From Sega Retro

SuperH logo.svg

The SuperH (or SH) is a family of microprocessors, originally developed by Hitachi during the 1990s as the successor to the H8 family, and now supported by Renesas. They were notable for their time as being capable, yet relatively cheap units with low power consumption.

The SuperH family was introduced in 1992.[1] It was the first CPU to support an efficient Thumb-like instruction set (with single-cycle instructions) and hardware support for multiply–accumulate (MAC) operations (two cycles per MAC operation). Between 1994 and 1996, 35.1 million SuperH devices were shipped worldwide, with a 32% share of the microprocessor market in 1996.[2]

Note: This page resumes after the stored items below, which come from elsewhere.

the reaction ZrCp2* + H* → Zr(Cp)* + CpH* on Si-terminated ZrSi2(021) (axes c < a < b) / RPBE//rev-vdW-DF2 (remark: this method puts whole depositions too far uphill) / reaction energy (each species adsorbed separately) -0.06 eV
bare Ru(0001), reaction RuO4 → RuO3* + O* at a full inhibitor layer of trimethoxy(propyl)silane (bound by Si(nPr)(OMe)3 → SiC6H15O3* + ½ H2; 1.9 per nm²), 1.57 nm² cell / optB88-vdW//r2SCAN+rVV10 (remark: not checked against measurements; its electronic state is in doubt) / reaction energy (from the separated reactants to the adsorbed products) -4.29 eV
the reaction IrH(PF3)4* → IrH(PF3)3* + PF3* on Al/Ir-terminated IrAl(110) / r2SCAN+rVV10//rev-vdW-DF2 (remark: this method puts whole depositions too far uphill) / reaction energy (each species adsorbed separately) -3.79 eV
surface reaction Al(CH3CH(CH2)CH3)I2(ads) → AlI2(ads) + CH3CH(CH2)CH3(ads) on the Al termination of Al3Ta(110) / r2SCAN+rVV10//rev-vdW-DF2 (remark: this method puts whole depositions too far uphill) / reaction energy (each species adsorbed separately) 0.52 eV
elementary step C2H5* + O* → CH3CH* + OH* on Mo(111) / r2SCAN+rVV10//rev-vdW-DF2 (remark: not checked against measurements) / reaction energy (each species adsorbed separately) 0.66 eV
elementary step SiH3SiH2SiH2* → SiH2SiH2* + SiH3* on NiSi(111) with mixed Ni/Si termination / rev-vdW-DF2 (remark: not checked against measurements) / reaction energy (each species adsorbed separately) -1.15 eV
a-Si3N4 with 4.3 NH2/nm² and 4.3 NH/nm², reaction N-H* + SiMe3Cl → N-SiMe3* + HCl (SiMe3Cl = chlorotrimethylsilane), cell footprint 1.16 nm² / r2SCAN+rVV10 (remark: not checked against measurements; its edge-sharing tetrahedra may be unusually reactive; one patch of a glass that a learned potential made; the slab has a lower form) / reaction energy (from the separated reactants to the separated products) 0.16 eV
bond-breaking step CH3CH2OH* → CH3CH2O* + H* on chlorine-precovered rhodium (111), 6.0 Cl nm⁻², 1.01 nm² of surface per periodic cell / optB88-vdW//rev-vdW-DF2 (remark: not checked against measurements) / reaction energy (each species adsorbed separately) 0.44 eV
surface reaction TiCl(ads) → Ti(ads) + Cl(ads) on Si-terminated C49-phase TiSi2(021) (a < c < b setting) / rev-vdW-DF2 (remark: this method puts whole depositions too far uphill) / reaction energy (each species adsorbed separately) 0.67 eV
the reaction SiH3SiH2SiH2* → SiH2SiH2* + SiH3* on Si-terminated Mo3Si(110) / r2SCAN+rVV10//rev-vdW-DF2 (remark: not checked against measurements; an adsorbate has partly split) / reaction energy (each species adsorbed separately) -1.26 eV
the reaction (EtCp)* → cyclo[C(CHCH3)CHCHCHCH]* + H* on Ru/Si-terminated CsCl-type RuSi(110) / rev-vdW-DF2 (remark: not checked against measurements) / reaction energy (each species adsorbed separately) 0.29 eV
bare W(110), reaction HfCp2Me2 → Hf(C5H5)2Me* + Me* (HfCp2Me2 = bis(cyclopentadienyl)dimethylhafnium) at a full inhibitor layer of trimethoxy(propyl)silane (bound by Si(nPr)(OMe)3 → SiC5H13O2* + CH2O* + ½ H2; 2.0 per nm²), less one molecule per cell,, 1.48 nm² cell / r2SCAN+rVV10 (remark: not checked against measurements; the reference layer relaxed to a lower form) / reaction energy (from the separated reactants to the adsorbed products) -1.17 eV
reaction Ti(N(CH3)2)3* → Ti(N(CH3)2)2* + N(CH3)2* on N/Ti-terminated TiN(100) / rev-vdW-DF2 (remark: this method puts whole depositions too far uphill) / reaction energy (each species adsorbed separately) 0.78 eV
the reaction SiCl3CH2CHCH2* → CH2CHCH2* + SiCl3* on Si-terminated IrSi(011) (axes b < a < c) / r2SCAN+rVV10//rev-vdW-DF2 (remark: not checked against measurements) / reaction energy (each species adsorbed separately) -1.38 eV
reaction Ir(EtCp)(cod)* + H* → Ir(cod)* + EtCpH* on Ir(111), EtCpH: 1-ethylcyclopentadiene, cod: 1,5-cyclooctadiene / r2SCAN+rVV10//rev-vdW-DF2 (remark: this method puts whole depositions too far uphill) / reaction energy (each species adsorbed separately) -2.71 eV
formation of Al(N(CH3)2)* and C2H5* from Al(N(CH3)2)(C2H5)* on the Al3Ti(110) surface terminated by aluminum / rev-vdW-DF2 (remark: this method puts whole depositions too far uphill) / reaction energy (each species adsorbed separately) 0.90 eV
dehydrated a-SiO2 (1.4 free OH nm⁻², strained and exposed Si), reaction Ru(tmm)(CO)3 → Ru(tmm)(CO)2* + CO (Ru(tmm)(CO)3 = tricarbonyl(trimethylenemethane)ruthenium) at a full inhibitor layer of aniline (bound by aniline → C6H6N* + H*; 1.4 per nm²), cell footprint 1.45 nm² / optB88-vdW//r2SCAN+rVV10 (remark: not checked against measurements; one patch of a glass that a learned potential made; the slab has a lower form) / reaction energy (from the separated reactants to the adsorbed products) 0.40 eV / reaction energy (from the separated reactants to the separated products) 0.58 eV
amorphous WO3 with 4.1 OH per nm² (a model of tungsten's native oxide), reaction O-H* + Ru(cymene)(chd) → O-Ru(chd)(cymene·H)* (Ru(cymene)(chd) = (1,3-cyclohexadiene)(p-cymene)ruthenium), 1.46 nm² cell / optB88-vdW//r2SCAN+rVV10 (remark: not checked against measurements; one patch of a glass that a learned potential made) / reaction energy (from the separated reactants to the adsorbed products) -1.53 eV
SiIOCH3* → CH3O* + SiI* on Si-terminated TaSi2(10-12) / rev-vdW-DF2 (remark: not checked against measurements; a pose with a barely broken bond is lower) / reaction energy (each species adsorbed separately) -0.53 eV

Sega has used SuperH chips as the central processing unit for a number of video game consoles and arcade machines:

  • SH-1: Used on the Sega Saturn console to control the CD-drive and to check copy protection on game discs. Also used in Sega H1 Board as a sub processor.
  • SH-2: The main processor behind both the Sega 32X and Sega Saturn. Both consoles used two SH-2 processors in parallel.
  • SH-3: Not used in any Sega systems. The SH-3 was adopted by the Japan Aerospace Exploration Agency (JAXA) to power the Hayabusa spacecraft (which traveled 6 billion km)[3] and MINERVA rover.[4]
  • SH-4: Used in the Sega Dreamcast console and arcade systems such as the NAOMI, Hikaru and NAOMI 2. It was particularly suited for 3D graphics, capable of calculating 1.4 GFLOPS and more than 10 million lit polygons per second.[5] The SH-4 was introduced in 1997.[2] It was the first CPU with 4D vector instructions, nearly a decade before the PowerPC VMX128 (2005) and Intel SSE4 (2006) instruction sets.

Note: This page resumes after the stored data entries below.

According to rev-vdW-DF2, the reaction Al(N(CH3)2)3Cl* → Al(N(CH3)2)2Cl* + N(CH3)2* on Al-terminated γ-TiAl(110) (remark: this method missed its lab check) has an activation barrier from the adsorbed reactant of 0.59 eV.
At the r²SCAN+rVV10 level, amorphous InGaZnO4 with OH (rearranged, 6.9 HCl adsorbed per nm²) (1.16 nm² slab cell) (remark: a rebuilt layer, which a real surface needn't reach; one patch of a glass that a learned potential made) shows a mean Bader charge before the modification (surface O bonded to 1 H of the added atoms) of -1.29 e, a mean Bader charge after the modification (surface O bonded to 1 H of the added atoms) of -1.29 e, a mean length of the intact back bonds to Ga, In, Zn before the modification (surface O bonded to 1 H of the added atoms) of 1.899 Å and a mean length of the intact back bonds to Ga, In, Zn after the modification (surface O bonded to 1 H of the added atoms) of 1.959 Å.
According to r²SCAN+rVV10, Hf(NEt2)4 adsorbed on amorphous SiO2 with 4.1 OH per nm² (coverage 0.34 × 10¹⁴ cm⁻², molecular state) (remark: one small patch, and a learned potential made the glass; the surface is metastable, as it has a lower form; at best metastable, as a reacted form is lower in r2SCAN+rVV10) has a net Bader charge on the adsorbate of 0.18 e and a vacuum level shift on adsorption of -0.46 eV.
According to optB88-vdW//rev-vdW-DF2, the reaction Ru(Cp)* + H* → Ru* + CpH* on Ru(10-11) (remark: the same calculation in rev-vdW-DF2 missed its lab check; the path may rise further; only an estimate, as no saddle converged) has an activation barrier from the separately adsorbed reactants of 2.37 eV.
At the r²SCAN+rVV10 level, a Si atom (in C3H9Si; bonded to 3 C, and to O of the surface) of reacted SiMe3Cl (split into C3H9Si (on O) and Cl (on Hf)) on fluorinated monoclinic HfO2(001) with 7.6 × 10¹⁴ bridging F atoms/cm² (0.95 nm⁻² coverage) (remark: one of several forms of this termination; the surface is metastable, as it has a lower form; other products may be lower) shows a shortest bond length Si-C of 1.86 Å, a longest bond length Si-C of 1.87 Å, a bond length Si-O (to the surface) of 1.72 Å and a height above the adsorbate-free surface's top heavy atom of 1.6 Å.
According to scalar-relativistic r²SCAN, the isolated neutral Sc–Lu diatomic system (lowest-energy spin-unrestricted solution found) has a net number of unpaired spins (0.3 Å apart) of 2, a net number of unpaired spins (0.35 Å apart) of 2, a net number of unpaired spins (0.4 Å apart) of 2, a net number of unpaired spins (0.45 Å apart) of 2, a net number of unpaired spins (0.5 Å apart) of 2 and a net number of unpaired spins (0.6 Å apart) of 2.
According to transition-state theory on r²SCAN+rVV10, the reaction Ru(tmm)(CO)3 → Ru(tmm)(CO)2* + CO (Ru(tmm)(CO)3 = tricarbonyl(trimethylenemethane)ruthenium) at a full inhibitor layer of benzoic acid (bound by PhCOOH + NH2* → C7H5O2* + NH3; 4.3 per nm²) on a-Si3N4 with 4.3 NH2/nm² and 4.3 NH/nm² (1.16 nm² supercell, gas pressure 10 Pa) (remark: not checked against measurements; from a constrained structure, not a true saddle; its edge-sharing tetrahedra may be unusually reactive; one patch of a glass that a learned potential made; the final products' energy is unknown; the slab has a lower form; with estimated vibrations) has a log10 of the net rate per site in s⁻¹, ignoring competing reactions (150 °C) of -55.4, a log10 of the net rate per site in s⁻¹, ignoring competing reactions (250 °C) of -44.8 and a log10 of the net rate per site in s⁻¹, ignoring competing reactions (350 °C) of -37.6.
According to r²SCAN, Re-doped Σ5 (001) twist grain boundary in bcc Mo (on the most open Mo site of the GB, 1 solute/0.99 nm²) (remark: this method missed its lab check) has a segregation energy from a substitutional site in bulk Mo (negative if bound) of -0.03 eV.
At the HISS level, the Cl_Si defect in diamond cubic silicon (N↑ − N↓ equivalent to 0 μB at q = +1 and 1 μB at q = 0) (remark: the spin is unsure; may be a broken-symmetry spin state; this method missed its lab check) shows a transition level above valence band (+1/0) of 0.92 eV and a transition level below conduction band (+1/0) of 0.50 eV.
According to HSE06 on r²SCAN geometries, an In atom (bonded to 5 O at 2.06 to 2.17 Å) in amorphous phase of In-Ga-Zn-O with 1:1:2 cation stoichiometry (pristine, quenched model 2) (remark: such values missed their lab check, which had only other elements; a learned potential made the glass; the sign means little, as η is near 1) has a quadrupole coupling C_Q of ¹¹⁵In of 139 MHz.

SH-3 and SH-5 chips also belong to the family, but were never utilized by Sega. Towards the early 2000s, the family had perhaps out-lived its potential in video gaming, however the technology continues to see widespread use in other forms of electronics. For example, the SuperH instruction set was adapted for the ARM architecture's Thumb instruction set.